In order to avoid testing each and every position, several methods are possible. One is to build a Binary Tree on top of the row. It is very efficient. A particularly good implementation of this idea was made by Christian Martelock for its RZM compressor (now discontinued). Unfortunately, it also means even more memory, consumed for the BT structure. And in the end, it is not so much different from a full BT structure over the entire search window, except that we lose full search capability.

OK i'm looking for something simpler. After checking for a minmatch candidate, i want to look for a minmatch+1 one, straight away. No search nor wandering.
This can be done quite simply : just hash the "minmatch+1" sequence, and store its position directly into an hash Table.
OK, so there are several tables you say, one per sequence size ?
Well, why ? No, a single one.

Just share the Hash Table among all the sequences. The simple idea here, is that a given position should be stored only once in the table, either with the hash of its "minmatch" first bytes, or "minmatch +1", or "minmatch+2", well whatever.
So, which sequence size should be stored ? Well, just start with the "minmatch" one. When a new equivalent sequence gets into the same table cell, we just move the old position at its "minmatch+1" hash, replacing its previous slot with the new position. And next time a "minmatch+1" sequence is found, we move the old sequence to "minmatch+2" and so on. So the position will move into the table, up to the point where it is considered "dead", either off limit, or because of elimination rule.

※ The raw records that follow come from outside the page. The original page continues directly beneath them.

{"formula": "gaseous MoCl(NMe2)", "case": "name: chloro(dimethylamido)molybdenum", "xc": "ωB97M-V//ωB97X-D3(BJ)", "remark": "not checked against measurements", "ionization energy without geometry relaxation [eV]": 7.48, "first adiabatic ionization energy [eV]": 6.90, "electron affinity at the fixed neutral geometry [eV]": 0.82}
{"formula": "LaCu2", "sg": "P6/mmm", "case": "r2SCAN structure", "xc": "r2SCAN + spin-orbit coupling", "G/A (ballistic) across (0001) [×10¹⁵ S/m²]": 0.508, "G/A (ballistic) across (10-10) [×10¹⁵ S/m²]": 0.689, "G/A (ballistic) across (11-20) [×10¹⁵ S/m²]": 0.714, "G/A (ballistic) across (10-11) [×10¹⁵ S/m²]": 0.645}
{"formula": "a Ge vacancy near the interface of pseudomorphic Si0.75Ge0.25 on Si(001)", "case": "2.1 Å into the Si0.75Ge0.25 from interface 1, at a site bonded to 4 Si", "xc": "HSE06", "remark": "one site in one model; one charge is only metastable; a nearby site is lower; a lower state of another sort isn't counted; this method missed its lab check", "defect level above the Si0.75Ge0.25 VBM for a change of charge from +2 to +1 with atoms frozen in the initial-state geometry [eV]": -0.06, "lattice relaxation energy following the vertical +2 → +1 transition [eV]": 0.13, "ΔQ = (Σ mi ΔR_i²)^½ between charge states +2 and +1 [amu^½ Å]": 3.6}
{"formula": "the gas-phase dissociative ionization e⁻ + HfEtCl → HfEt + Cl⁺ + 2 e⁻", "xc": "CCSD(T)//ωB97X-D3(BJ)", "remark": "not checked against measurements; the spin-orbit correction may lower a closed shell slightly too much", "thermochemical threshold at 0 K [eV]": 18.20}
{"formula": "gaseous Fe(iPr-amd)2", "case": "iPr-amd: N,N'-diisopropylacetamidinato", "xc": "PBE0-D3(BJ)", "shortest Fe–N bond distance between the central atom and a ligand [Å]": 2.032, "upper end of the range of central Fe to ligand N distances [Å]": 2.037, "IAO net atomic charge on the central iron atom [e]": 1.20, "Q_Bader of the central Fe [e]": 1.30}
{"formula": "bare Si(001)-2×1", "case": "band of the bend of SiH bonded to C and two Si (mixed with the skeletal bend at C bonded to four Si; antisymmetric Si-C stretch of C bonded to four Si; the lower in wavenumber of 2 such; 2 modes per cell) at the reacting site after the step SiH2Cl2(g) → SiHCl2* + H* (at the two atoms of one dimer (bare Si and bare C)), supercell cross-section 2.4 nm²", "xc": "r2SCAN+rVV10", "remark": "the product may have lower forms; less sure, as it couples to atoms that were held", "harmonic vibrational frequency (intensity-weighted average) [1/cm]": 632, "ν̃_harm with H replaced by ²H [1/cm]": 569}
{"formula": "Ta–Bi pair (neutral atoms, isolated)", "case": "classical trajectories on the repulsive branch of the lowest potential curve found, at the stated c.m. energy", "xc": "scalar-relativistic ωB97M-V", "remark": "not checked against measurements", "diffusion cross-section Q⁽¹⁾ at E = 100 eV [Å²]": 6.09, "diffusion cross-section Q⁽¹⁾ at E = 300 eV [Å²]": 3.96, "diffusion cross-section Q⁽¹⁾ at E = 1000 eV [Å²]": 2.31, "diffusion cross-section Q⁽¹⁾ at E = 3000 eV [Å²]": 1.34}
{"formula": "germanium", "case": "Mo in an interstitial position, at the chemical-potential limit giving the lowest formation energy, Δμ(Mo) = -0.43 eV (elemental reference)", "xc": "r2SCAN with HSE06 band edges", "remark": "an unsure finite-size correction; a lower state may be missing; not checked against measurements", "ΔEf(q = +1) with the Fermi energy at the VBM [eV]": 3.98, "ΔEf(q = 0) with the Fermi energy at the VBM [eV]": 4.35, "ΔEf(q = -1) with the Fermi energy at the VBM [eV]": 5.32, "ΔEf(q = -2) with the Fermi energy at the VBM [eV]": 6.62, "E_form (EF at midgap) [eV]": 4.35}
{"formula": "beta-Si3N4", "sg": "P63/m", "case": "P on Si's site next to a vacancy of N, in its lowest form at each charge", "xc": "r2SCAN", "remark": "not checked against measurements", "V_rel (q = +2, EF = VBM) [Å3]": -1.7, "defect relaxation volume in charge state +2 at EF = E_CBM [Å3]": 2.9, "slope of defect formation energy vs. (001) biaxial tensile strain, charge state +2, Fermi level at VBM [meV/%]": -80, "dE_f/dε for uniaxial stress ∥ [100] (ε > 0 in tension, q = +2, EF = E_VBM, min. over orientations) [meV/%]": -89, "max. dE_f/dε over orientations (uniaxial stress ∥ [100], tensile ε > 0, q = +2, EF = E_VBM) [meV/%]": 72}
{"formula": "N(CH3)3 transfer from adsorbed Al(N(CH3)3) to the W(110) surface leaving a bare Al adatom", "xc": "RPBE//rev-vdW-DF2", "remark": "the barrier may be too low, as DFT didn't follow the whole path", "ETS − EIS, with the adsorbed reactant as initial state [eV]": 1.14}
{"formula": "Si at the Σ3 (112)[1-10] symmetric tilt grain boundary of bcc Mo", "case": "one segregated atom for every 0.73 nm² of boundary", "xc": "PBEsol", "remark": "only its sign in r2SCAN was checked against measurements", "Rice-Wang strengthening energy per solute atom (positive = strengthening, negative = embrittling), solute in its most stable site on either fracture surface [eV]": -1.16}
{"formula": "1,3-butadiene adsorbed on α-cristobalite SiO2(101) with 4.9 single silanols per nm²", "case": "molecularly adsorbed at 0.61 per nm²", "xc": "r2SCAN+rVV10", "shortest adsorbate-surface C(ads)···H(surf) contact (non-bonded) [Å]": 2.23}
{"formula": "gaseous NHF2", "case": "name: difluoroamine", "xc": "CCSD(T)//ωB97X-D3(BJ)", "remark": "not checked against measurements", "first adiabatic ionization energy [eV]": 11.26, "EA_ad (anion is a loosely bound fragment complex) [eV]": 1.88, "VDE (fragmented anion, loosely held together) [eV]": 4.39}
{"formula": "aqueous reaction with reactants NH3 and SiH2(SiH3)2 and products SiH(NH2)(SiH3)2 and H2", "case": "un-ionized molecules at 1 M in pure water, without explicit solvation", "xc": "ωB97M-V/C-PCM//B3LYP-D4", "remark": "checked against only a few measurements", "ΔG at 25 °C [kJ mol⁻¹]": -7.8}
{"formula": "Al–Ge co-doped polar o-phase Hf0.5Zr0.5O2 (Pca2_1) with Al on 12.5% and Ge on 6.25% of cation sites, compensated by vacancies on 3.12% of O sites", "case": "zero stress, single Hf13Zr13Al4Ge2O62 SQS, single domain, axis 1 ∥ long axis, axis 3 ∥ P (fluorite reference)", "xc": "PBEsol", "remark": "not checked against measurements; the polar phase is strongly distorted", "piezoelectric stress constant e33 [C/m2]": -1.60, "piezoelectric stress constant e31 [C/m2]": -1.68, "piezoelectric stress constant e32 [C/m2]": -1.27, "piezoelectric stress constant e15 [C/m2]": -0.26, "piezoelectric stress constant e24 [C/m2]": 0.29}
{"formula": "acid dissociation [TaF5(OH)]⁻ ⇌ [TaOF5]²⁻ + H⁺ in aqueous solution", "xc": "ωB97M-V/C-PCM//B3LYP-D4 with no outer waters and a literature proton hydration energy", "remark": "the same calculation in ωB97M-V/SMD missed its lab check", "ionisation constant pKa at 25 °C": 9.6}
{"formula": "Pt3/MoS2 monolayer, freestanding, with 1 in 16 top S atoms vacant", "case": "most favorable adsorption geometry found, cluster unreacted with the surface", "xc": "r2SCAN+rVV10", "remark": "this method missed its lab check", "energy per atom relative to the bulk metal [eV]": 1.47, "per-atom atomisation energy of the adsorbed cluster into gas-phase atoms, leaving the clean slab [eV]": 4.64}
{"formula": "indium gallium zinc oxide", "sg": "R3m", "case": "Ag-for-Zn substitution", "xc": "r2SCAN", "r_min(Ag–O), charge state q = +1 [Å]": 2.00, "Ag off-site displacement, q = +1 [Å]": 0.15, "r_min(Ag–O), charge state q = 0 [Å]": 2.08, "Ag off-site displacement, q = 0 [Å]": 0.08, "r_min(Ag–O), charge state q = -1 [Å]": 2.16, "Ag off-site displacement, q = -1 [Å]": 0.30}
{"formula": "SrTiO3-based perovskite alloy with 1 Sc on the Ti sublattice and 1 F on the O sublattice per 8 formula units", "case": "T = 0 K, single domain, strain fixed at the zero-stress geometry, most favorable configuration found, SG Cm, pseudocubic a ≤ b ≤ c", "xc": "PBEsol", "remark": "the same calculation in r2SCAN+rVV10 missed its lab check; a very soft mode makes the permittivity uncertain along one axis; the cell is polar, so this may be a frozen ferroelectric's response; omits the quantum motion that keeps real SrTiO3 non-polar", "lowest principal static k-value": 71.2, "middle eigenvalue of the static dielectric tensor": 188, "largest principal component of the total (electronic + ionic) static dielectric tensor": 530}
{"formula": "monoclinic P21/c ZrO2 doped with 6.25% Ce on the cation sites", "case": "in-plane lattice fixed to the polar phase's (111) plane at +2% biaxial strain, most stable orientation of this phase, one Zr30Ce2O64 special quasirandom structure", "xc": "r2SCAN+rVV10", "theoretical density [g cm⁻³]": 6.092, "effective frequency of the polar lattice vibrations [1/cm]": 329}
{"formula": "gaseous GaC4Cl2H10N in the saturated vapor over solid Ga2(NHtBu)2Cl4", "case": "molecular crystal, space group P21/c, Z = 2 in the primitive cell", "xc": "rev-vdW-DF2", "remark": "this method missed its lab check on differences between like compounds; melting and decomposition are ignored; this method overstates metal-organics' vapor pressures, on average over tenfold; a very soft mode may overstate the entropy and pressure; this functional's sublimation energies depend on the pseudopotentials", "mole fraction at T(P_vap = 1 Torr)": 7.2e-07}
{"formula": "ordered Hf0.5Zr0.5O2", "sg": "P21", "case": "Si-for-Hf substitution, ordered alloy", "xc": "HSE06", "remark": "this charge state isn't settled", "r_min(Si–O), charge state q = +4 [Å]": 1.69, "Si off-site displacement, q = +4 [Å]": 0.75, "r_min(Si–O), charge state q = +2 [Å]": 1.67, "Si off-site displacement, q = +2 [Å]": 0.55, "r_min(Si–O), charge state q = 0 [Å]": 1.76, "Si off-site displacement, q = 0 [Å]": 0.27}
{"formula": "Al2Au3Sr", "sg": "Pnma", "case": "r²SCAN geometry, b < c < a setting", "xc": "LAK + Boltzmann transport with a constant mean free path", "remark": "the same calculation in r2SCAN missed its lab check", "apparent carrier concentration from the magnitude of the mean Hall coefficient at 295 K [×10²² cm⁻³]": 1.78, "μH/λ at 295 K (mean free path λ in nm) [cm2/V·s]": 1.54}
{"formula": "the reaction SiBrCl* → SiCl* + Br* on Si/Ti-terminated C54-TiSi2(131) (axes a < b < c)", "xc": "r2SCAN+rVV10//rev-vdW-DF2", "remark": "not checked against measurements", "reaction energy with each species adsorbed separately [eV]": -0.16}
{"formula": "adsorbed titanium cluster of 6 atoms on clean TiC(100)", "case": "lowest-energy structure lying parallel to the surface", "xc": "r2SCAN+rVV10", "closest Ti···Ti contact within the cluster [Å]": 2.57, "nearest-neighbour distance to surface C [Å]": 2.07, "Σq_Bader over the cluster atoms [e]": 4.30, "net spin magnetisation of the cluster by Hirshfeld partitioning [μ_B]": 3.2, "E_adh, frozen free-cluster reference (positive = bound) [eV]": 15.66}
{"formula": "post-reaction complex for the gas-phase ligand metathesis Rh(CH2CHCH2)3 + SiH(CH3)3 → RhH(CH2CHCH2)2 + Si(CH2CHCH2)(CH3)3", "case": "S = 0", "xc": "ωB97X-D3(BJ)", "length of the Rh–C bond that is cleaved in the reaction [Å]": 2.22, "Mayer bond index of the Rh-C bond that the reaction cleaves": 1.02, "length of the Si–H bond that is cleaved in the reaction [Å]": 2.86, "Mayer bond index of the Si-H bond that the reaction cleaves": 0.02, "Rh–H distance (bond formed in the reaction) [Å]": 1.56, "Rh–H Mayer BO (bond made in the reaction)": 0.74}
{"formula": "wurtzite Al0.75Sc0.25N with hafnium substituted on 12.5% of cation sites and a compensating cation-vacancy concentration of 4.17% of cation sites", "case": "zero stress, one Al28Sc12Hf6N48 special quasirandom structure (SQS)", "xc": "HSE06", "longitudinal wave velocity along the c axis at constant electric displacement [km s⁻¹]": 7.50}
{"formula": "palladium monosilicide", "sg": "Pnma", "case": "native Pd interstitial", "xc": "LAK + defect scattering theory", "remark": "not checked against measurements", "Δρ0,avg/c in the dilute limit [μΩ cm per at.%]": 8.32}
{"formula": "free-standing 2H-MoTe2 monolayer with an N interstitial inside the layer", "xc": "dielectric-dependent range-separated hybrid r2SCAN", "remark": "the same atoms are lower as another defect; such values missed their lab check", "trap level Et − Ev (+/0) [eV]": 0.45, "trap depth Ec − Et (+/0) [eV]": 1.46, "ε(+1/0) vs. vacuum [eV]": -4.95}
{"formula": "TiN(111) with a complete O monolayer at the would-be N positions and 1/3 ML of H bound to O", "case": "Cl atom (bonded to Al; accepting an H bond from O; one of 3 alike) of intact adsorbed AlCl3, adsorbed at a surface density of 1.08 × 10¹⁴ per cm²", "xc": "PBEsol ΔSCF on r2SCAN+rVV10 geometries", "remark": "not checked against measurements; an idealized termination", "ΔEB(Cl 2p3/2) relative to Al-bonded Cl in AlCl3 gas with the surface's pre-adsorption work function added [eV]": -3.30}
{"formula": "amorphous Ta2O5 with 4.7 OH/nm²", "case": "reaction O-H* + Ru(EtCp)2 → O-Ru(EtCp)* + EtCpH (Ru(EtCp)2 = bis(ethylcyclopentadienyl)ruthenium) at a full inhibitor layer of bis(dimethylamino)dimethylsilane (bound by SiMe2(NMe2)2 + H* → SiC4H12N* + C2H7N; 3.1 per nm²), 1.27 nm² supercell, gas pressure 10 Pa", "xc": "transition-state theory on rev-vdW-DF2//r2SCAN+rVV10", "remark": "not checked against measurements; from a constrained structure, not a true saddle; one patch of a glass that a learned potential made; the final products' energy is unknown; the slab has a lower form; with estimated vibrations", "common logarithm of the net per-site reaction rate in s⁻¹ at 150 °C, competition from other reactions ignored": -75.1, "common logarithm of the net per-site reaction rate in s⁻¹ at 250 °C, competition from other reactions ignored": -61.2, "common logarithm of the net per-site reaction rate in s⁻¹ at 350 °C, competition from other reactions ignored": -51.7}
{"formula": "hydroxylated monoclinic ZrO2(-111), with 4.5 bridging OH per nm²", "case": "surface Zr atom (bonded to 6 O, and to Cl of the adsorbate; 1.6 Å below the adsorbate-free surface's top heavy atom) beside reacted Cl2 (split into Cl (on Zr) and ClHO (with OH from the slab, on Zr)), coverage 0.75 per nm²", "xc": "HSE06 ΔSCF on r2SCAN+rVV10 geometries", "remark": "its lab check passed, but had no case like this; other products may be lower; less sure for a transition metal in a compound", "Zr 3d5/2 binding energy shift relative to the substrate peak [eV]": -0.30}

We obviously have to take into consideration the natural occurrence of collisions into this search structure. And it can happen between any sequence size. For example, a newer "minmatch" sequence could be willing to occupy the same slot as a different "minmatch+2" sequence. Well, one has to move on, or be eliminated.
That's where different rules can be applied. The most basic one is that the youngest position always win. It's good enough, and i recommend it. But it can also be mixed with some more complex heuristic, to avoid losing long-distance anchors too fast. Keeping in mind that this structure is created precisely to afford a partial search over a long distance, when there is not enough memory to keep one entry per position.

So we've got our basic idea here, a cross-over between cuckoo hashing and progressively longer hashed sequence. Hence the proposed name, Progressive Hash Series.

Now is time to put this idea into practice. I've been creating a simple long-range match finder based on greedy matching strategy. It's a simple and fast way to compare above methods. The file tested is enwik9, used into Matt's Mahoney LTCB. This file is very redundant, and particularly intensive for the match finder. LZRW and PHS are compared on their capacity to find longer matches (which translates into better compression), and on their respective speeds. Here are the results :

So what do we learn from these figures ?
First, PHS looks more efficient than LZRW. For an identical amount of memory, it converges faster towards optimal match length. This is particularly telling for the 4-attempts version, which is about has efficient as a 80-attempts LZRW.

Note however that for a given number of attempts, PHS is more complex, and requires more time. For example, the 4-attempts PHS is approximately the same speed as a 14-attempts LZRW. So, in the end, we've got the compression power of a 80-attempts LZRW for the cost of a 14-attempts one. It is still a gain.

This is my first review of this new method, and i guess we have only scratched the surface of it. Further refinements are to be expected ahead.
I have not found yet this idea described somewhere on the net. It is not even mentioned in the thorough Match Finder review by Charles Bloom. So, maybe, after all, this idea might be new.

[Edit] As specified by Charles Bloom, merging several hashes of different lengthes into the same table is not new (see comments). However, the update mechanism presented here might be.